Apple Inc. Apple’s first attempts of marketing campaigns were in the late 1970s.
Their ads did not attract as many users as it did in the 1990s when they launched the “Think Different” campaign. Marketing analysts argued that the success of Apple’s campaign in the 1990s lies solely on the reputation of the famous people they featured in the campaign.
Microsoft. Microsoft’s first recorded marketing campaign that had succeeded was in 1995. It was called a “Start Me Up” campaign. There are critics and analysts that stated that Microsoft’s campaigns during the 1908s have succeeded but were not recorded.

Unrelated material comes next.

Calculated properties

- Br1 Se4 Sn4 (110) surface (space group I4/m, tetragonal): RPBE work function 5.05 eV
- Se1 Sn3 (101) surface (space group Pmm2, orthorhombic): RPBE surface energy 0.16 J/m2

As obvious as it was, the 1970-1980 years were not really the best decade of computer and information technology. It was not the decade of advertising and marketing. And neither was it the years of digital information and artistry.
Your artistic juice is only as good as your generation. Ads were more on texts than on images. Graphic representations of ads were also not famous as well as video ads.
Two of the main reasons why marketing campaigns become successful are (1) graphics and (2) uniqueness.
Let’s deal with these two for a bit.
Graphics. Graphics include graphs, diagrams, illustrations, symbols, drawings, sketches, photographs and videos. But graphic design has evolved from pure black and white drawings to colored 3D. We even have 4D now.
Why is graphics important? The eyes always get the first look—not the brain. And the mind recalls images faster than texts.
Uniqueness. As we recall the success of both big software companies mentioned above, each has a very unique marketing campaign: Start Me Up and Think Different. Both of which resembled the companies vision and virtues.
Uniqueness at any point in time always gets the attention of the public. An excellent and unique campaign goes a long way.